Albuquerque City Councilor Ken Sanchez, a Democrat from the West Side, proposed the resolution last month that would have asked the Legislature to give Albuquerque and other municipalities and counties the authority to enact curfew ordinances.
Hope Alvarado, a University of New Mexico sophomore, told councilors that she had been homeless as a teenager and had no home to return to at night.
“I am looking at my friends who are homeless and wondering how they are going to get by with this curfew,” Alvarado said. She also said she has friends who have been victims of violence.
“This is not the kind of response we should have” to recent acts of violence involving children, she said.
Sanchez’s resolution contends that a curfew would help reduce juvenile crime. With a curfew in effect, “Teens tend to stay out of trouble because criminal activity or high-risk behavior is more likely to occur later in the evening when parental supervision is not present,” the resolution says.
Martinez said Monday that she supports letting communities decide whether to impose curfews and plans to include a curfew measure to her call for the 30-day session that begins in January. Martinez said she made the decision after speaking with Albuquerque Mayor Richard Berry and Sanchez.
Martinez said curfews would provide communities with a tool to help them combat juvenile crime.
Sanchez said the governor’s announcement fulfilled the purpose of the resolution he withdrew.

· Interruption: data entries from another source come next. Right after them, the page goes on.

Computed properties of LiSePS (Pm)

This crystal was built from LiSeAsS (Pm; itself a constructed crystal) by replacing As by P.

We optimised the atoms and lattice with plane-wave PBEsol in GPAW, keeping the symmetry. For comparison we relaxed it with the machine-learned potential PET-MAD-S 1.6, r2SCAN (VASP) and LDA (VASP).

Computing times, on virtual CPUs of a shared AMD EPYC server
Method | k-points | One run
PBEsol (GPAW) | 7×7×5 | 27 s on 2 CPUs
LDA (VASP) | 7×7×5 | not given
r2SCAN (VASP) | 7×7×5 | not given
OFR2 (VASP) | 7×7×5 | not given
RPA@r2SCAN (VASP) | n/a | not given
PET-MAD-S 1.6 | n/a | under 1 s on 1 CPU
One run is the wall time to compute the 4-atom cell from scratch, at fixed geometry with those k-points, plus any analysis of its bands, orbitals and charges, which differs between methods. The RPA's time for a cell covers about twenty starts of its program, on the primitive cell and several k-meshes, which count as one run.

The formation energy's elemental references include orthorhombic P and the S8 molecule. Optical values are for the mean permittivity over polarisations, from direct transitions, broadened by 0.1 eV or more, and lack excitons, local fields and phonons. They have a k-mesh of their own (14×14×10), which can leave them a few per cent off. In tests on known crystals, the index and extinction at 193 nm were typically 0.1 off, and at times 0.6.

The crystal is monoclinic (Pm). Its primitive cell in POSCAR format:
LiSePS
1.0
3.748 0 0.0372
0 3.5929 0
-0.4317 0 5.4811
Li S P Se
1 1 1 1
Direct
0.978 0 0.0008
0.4733 0.5 0.0401
0.5357 0.5 0.4174
0.9553 0 0.5095

Li has 4 S at 2.58 to 2.63 and 2 Se at 2.70 to 2.80 Å; P has 1 S at 2.07 and 4 Se at 2.42 to 2.89 Å.

Property | PBEsol | PET-MAD-S 1.6 | r2SCAN | LDA
Formation energy (eV/atom) | −0.618 | −0.663 | −0.674 | −0.668
Volume per atom (Å³) | 18.47 | 19.62 | 19.40 | 17.81
Reflectance at 589 nm (%) | 47.1 | n/a | n/a | 47.7
Refractive index at 589 nm | 2.27 | n/a | n/a | 2.26
Extinction coefficient at 193 nm | 2.00 | n/a | n/a | 2.10
Bulk modulus (GPa) | 37 | 31 | n/a | 42
Shear modulus (GPa) | 25 | 22 | n/a | 28
Debye temperature from elasticity (K) | 341 | 322 | n/a | 358

It has no band gap in PBEsol.

At 0 K, PBEsol finds no imaginary vibration at the zone centre. The RPA's numerical error is about 5 meV per atom in a crystal with a clear gap and 15 in one without, or at times three times that, so it doesn't resolve smaller differences. In RPA@r2SCAN (VASP), at the PBEsol geometry and so with some strain energy, this crystal's formation energy from the elements is −0.681 eV/atom.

“I don’t want to criminalize in any way children being out after midnight,” Sanchez said after withdrawing the resolution. “I’m trying to keep our kids safe.”
Peter Simonson, executive director of the American Civil Liberties Union of New Mexico, told councilors that curfews are ineffective at reducing juvenile crime, and that they increase the potential for conflict between police officers and children. Curfews also criminalize young people for behavior that is legal for adults, he said.

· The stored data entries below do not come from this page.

Au6Ag5Ge (C2/m)

The starting structure is a calculated one from the Alexandria database (agm003675013).

r2SCAN: meta-GGA DFT (our DFT code), gave the structure
PBEsol: plane-wave DFT (our DFT code), relaxed for itself
MACE-MPA-0: machine-learned potential, relaxed for itself
HSE12s: hybrid DFT (our DFT code), at the r2SCAN geometry

Computing times, on virtual CPUs of a shared AMD EPYC server
Method | k-points | One run
r2SCAN (our DFT code) | 8×8×4 | 1.9 min on 2 CPUs
r2SCAN (VASP) | 8×8×4 | not given
PBEsol (our DFT code) | 8×8×4 | 98 s on 1 CPU
HSE06 (our DFT code) | 8×8×4 | 62 s on 16 CPUs
HSE12s (our DFT code) | 8×8×4 | 73 s on 16 CPUs
MACE-MPA-0 | n/a | under 1 s on 1 CPU
One run is the wall time to compute the 12-atom cell from scratch, at fixed geometry with those k-points, plus any analysis of its bands, orbitals and charges, which differs between methods.

HSE12s tends to make a metal's bands too wide and its moments too large, so a GGA is often nearer to measurement. HSE12s is a refit of the screened hybrid HSE06, with more exact exchange of half the range. The density of states is a broadened average over interpolated bands, and can be 20% or more from the value at the Fermi level itself.

Formation energy (eV/atom): r2SCAN gives 0.003, PBEsol gives −0.015, MACE-MPA-0 gives −0.008
Volume per atom (Å³): r2SCAN gives 17.45, PBEsol gives 16.88, MACE-MPA-0 gives 18.04
Bulk modulus (GPa): PBEsol gives 142, MACE-MPA-0 gives 100
Density of states within 0.4 eV of E_F (states/eV per atom): r2SCAN gives 0.27, PBEsol gives 0.29, HSE12s gives 0.23
Shear modulus (GPa): PBEsol gives 23, MACE-MPA-0 gives 18
Debye temperature from elasticity (K): PBEsol gives 163, MACE-MPA-0 gives 147
Highest phonon at Γ (cm⁻¹): PBEsol gives 166, MACE-MPA-0 gives 140

It has no band gap in r2SCAN. It has none in HSE06 or HSE12s either.

At 0 K, PBEsol finds no imaginary vibration at the zone centre.

data_Au6Ag5Ge
_symmetry_space_group_name_H-M 'C2/m'
_symmetry_Int_Tables_number 12
_cell_length_a 5.019
_cell_length_b 8.75
_cell_length_c 9.698
_cell_angle_alpha 90
_cell_angle_beta 100.57
_cell_angle_gamma 90
loop_
_atom_site_label
_atom_site_fract_x
_atom_site_fract_y
_atom_site_fract_z
Ge1 0 0.5 0.5
Ag1 0 0 0
Ag2 0 0.333 0
Ag3 0 0.1661 0.5
Au1 0.7502 0 0.2479
Au2 0.2503 0.167 0.2489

“It is essentially illegal arrest,” Simonson said. “The kid is taken into custody without actually committing a crime.”
The city enacted a curfew in 1994, at the urging of then-Mayor Marty Chávez, that barred anyone under 17 from being on the streets from midnight to 6 a.m. on weekends and 11 p.m. to 6 a.m. on weekdays.
The American Civil Liberties Union successfully sued the city in 1995 to block enforcement of the curfew. In 1999, the New Mexico Supreme Court struck down the ordinance, saying it violated the due process rights of children and conflicted with state law.
Diane Goodman, one of the parents who spoke in favor of a curfew, told councilors that a curfew would help single parents who need help persuading their children to stay home at late hours.
“I know that as a single parent that a curfew would have helped me,” Goodman said. “I would have been able to negotiate with her” by demanding that her daughter return home at a certain time.
Sanchez proposed the curfew days after a shooting at Pat Hurley Park killed a 14-year-old boy and injured two other teens. They were part of a group hanging out in the park about 2 a.m.
And six teenagers, ages 14 to 17, were arrested and indicted for murder in July in the June 26 shooting death of Steven Gerecke, 60, outside his Northeast Heights home. Police say the killing took place during a criminal rampage by the teenagers.”
A Journal poll this month found that 87 percent of Albuquerque adults favor a midnight curfew for children under 16.
The Albuquerque Public Schools board expressed opposition to the proposed curfew this month after about 90 students and former students packed a board meeting to protest the idea.